IPv6 route lost after a random amount of time

Lester · October 16, 2018, 9:05am

Hi! I’m experimenting with LXD clustering (snap 3.6).
At the moment, I have two armv7 hosts on Ubuntu 18.04 and a single bridged network, manually tunneled with GRE.

When Alpine (3.8 and edge) containers start, they are able to communicate between each others and with internet, both in IPv4 and IPv6. However, after some time, IPv6 connectivity is completely lost.

I’ve noticed some strange output regarding the “expires” duration. The following output is produced right after container startup and during IPv6 failure.

# ip -6 route # in container
fd42:da74:f51:7a04::/64 dev eth0  metric 256  expires 0sec
fe80::/64 dev eth0  metric 256 
default via fe80::20f8:b4ff:fee9:e852 dev eth0  metric 1024  expires 0sec
default via fe80::a456:d6ff:fe02:ac4b dev eth0  metric 1024  expires 0sec
ff00::/8 dev eth0  metric 256

Restarting the container network with service networking restart gives IPv6 connectivity again.
I’ve not observed this issue on Debian containers (yet).
What can I do to investigate and solve this issue? Thanks!

Edit: Debian containers are also affected after some time

simos · October 16, 2018, 10:00am

It’s a weird issue. I am trying to figure out a way on how to reproduce.

I suppose you have tried with such a host (armv7) and Alpine containers on a typical setup and IPv6 works fine. Is that correct?

Also, you can use tcpdump/tshark to collect the packets and see what’s going on on the network.
The straightforward theory (for testing) is that the Alpine containers are failing to make specific IPv6 network connections.

Also, if you can measure the expiration time (when IPv6 starts to fail), you can convert to secods or minutes and see if it’s a common whole number.

Failing all that, you would need to document your setup (bridged network and how you manually tunnel with GRE).

Lester · October 16, 2018, 10:40am

Thanks for your feedback!
I’m trying on a typical setup (that is, without tunnels) right now.
However, it took more than 24 hours before last failure, so I’m waiting for more “fresh” data to provide.

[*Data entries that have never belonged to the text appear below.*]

monoclinic Be2ZnCd5S8 (space group C2, #5), on the lattice of Be2Mg5ZnS8 / PBEsol / computed Eg^dir 1.914 eV
trigonal NaLiZnS2 (space group P3m1, #156), +1.5% biaxial strain in the (0001) plane, other dimensions held / r²SCAN / computed Eg^dir 2.344 eV [lab value: unstrained NaLiZnS2 (alloy, P-3m1): band gap = 3.41 eV (UV-Vis transmission)]
LiCl (space group P63mc) / HSE06@PBE / computed Eg^dir 7.296 eV [lab value: LiCl (NaCl structure, Fm-3m): band gap = 9.4 eV]
trigonal CsInBiH (space group P3m1, #156), +2% biaxial strain in the (0001) plane, other dimensions held / sX-LDA (remark: doubtful: the gap is so narrow that the bands may be crossed or inverted) / computed Eg^dir 0.019 eV
ZnTe (space group Pnma), at 1 GPa / PBE0 / computed Eg^dir 3.107 eV [lab value: ZnTe (sphalerite, F-43m) at ambient pressure: band gap = 2.25 eV (at Γ)]
MoW3Se7Te (space group P3m1) / HSE12s / computed Eg^dir 1.421 eV
Zr3TiO8 (space group P-43m), at 2.5 GPa / HSE06 / computed Eg^dir 5.241 eV
triclinic SrAg2GeS2Se2 (space group P1, #1) / HSE06 / computed Eg^dir 1.161 eV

Lester · October 17, 2018, 7:10pm

So, during around 24 hours everything worked fine.
However, I created additional containers and ended up in a very unstable situation where no IPv6 connectivity was available from any container.

I had to lxc restart --all to retrieve a stable environment (which is fine as a temporary workaround).

I have several questions that might help me fully understand the issue:

Are network configuration synchronized between hosts in the cluster? I had to execute the following command on several hosts to apply the custom dnsmasq configuration:

lxc network set br0 raw.dnsmasq "address=/example.com/10.25.10.xxx"

Is dnsmasq restarted during containers (re)configuration? How could it affect containers?
I tried to extract some relevant information from tcpdump but I’ll probably have to record more traces. I tried to see if logs contained warnings, but nothing to report. Is there something I could do to increase lxd verbosity, especially during failures?

Here is my network configuration, with two hosts on the “external” network, 192.168.1.8 and 192.168.1.9.

config:
  ipv4.address: 10.25.10.1/24
  ipv4.nat: "true"
  ipv6.address: fd42:da74:f51:7a04::1/64
  ipv6.nat: "true"
  raw.dnsmasq: address=/example.com/10.25.10.xxx
  tunnel.host0.local: 192.168.1.8
  tunnel.host0.protocol: gre
  tunnel.host0.remote: 192.168.1.9
  tunnel.host1.local: 192.168.1.9
  tunnel.host1.protocol: gre
  tunnel.host1.remote: 192.168.1.8
description: ""
name: br0
type: bridge
used_by:
  [redacted]
managed: true
status: Created
locations:
- host0
- host1

Thanks a lot!

Lester · October 22, 2018, 10:01am

Some new insights!

I tried to increase the dhcp lease time of my network.
It restarted the dnsmasq service on host0, but not on host1.

Here is a shortened result of ps aux | grep dns

Host0:

dnsmasq [...] --dhcp-range 10.25.10.2,10.25.10.254,12h

Host1:

dnsmasq [...] --dhcp-range 10.25.10.2,10.25.10.254,1h

Then, I restarted the networking service in containers multiple times, and it seemed that sometimes the lease was 1h, and sometimes the lease was 12h.

udhcpc: started, v1.28.4
udhcpc: sending discover
udhcpc: sending select for 10.25.10.101
udhcpc: lease of 10.25.10.101 obtained, lease time 43200
[...]
udhcpc: started, v1.28.4
udhcpc: sending discover
udhcpc: sending select for 10.25.10.101
udhcpc: lease of 10.25.10.101 obtained, lease time 3600

When the lease duration was 43200, container had IPv6. In the other case, no IPv6.
I killed dnsmasq manually on host1 and both lease time and connectivity seem to be good.

TL;DR: it seems to have a race conditions between dnsmasq instances with GRE tunnels. Multiple dnsmasq are running with conflicting configurations, whereas only one seems to be required.
am I right?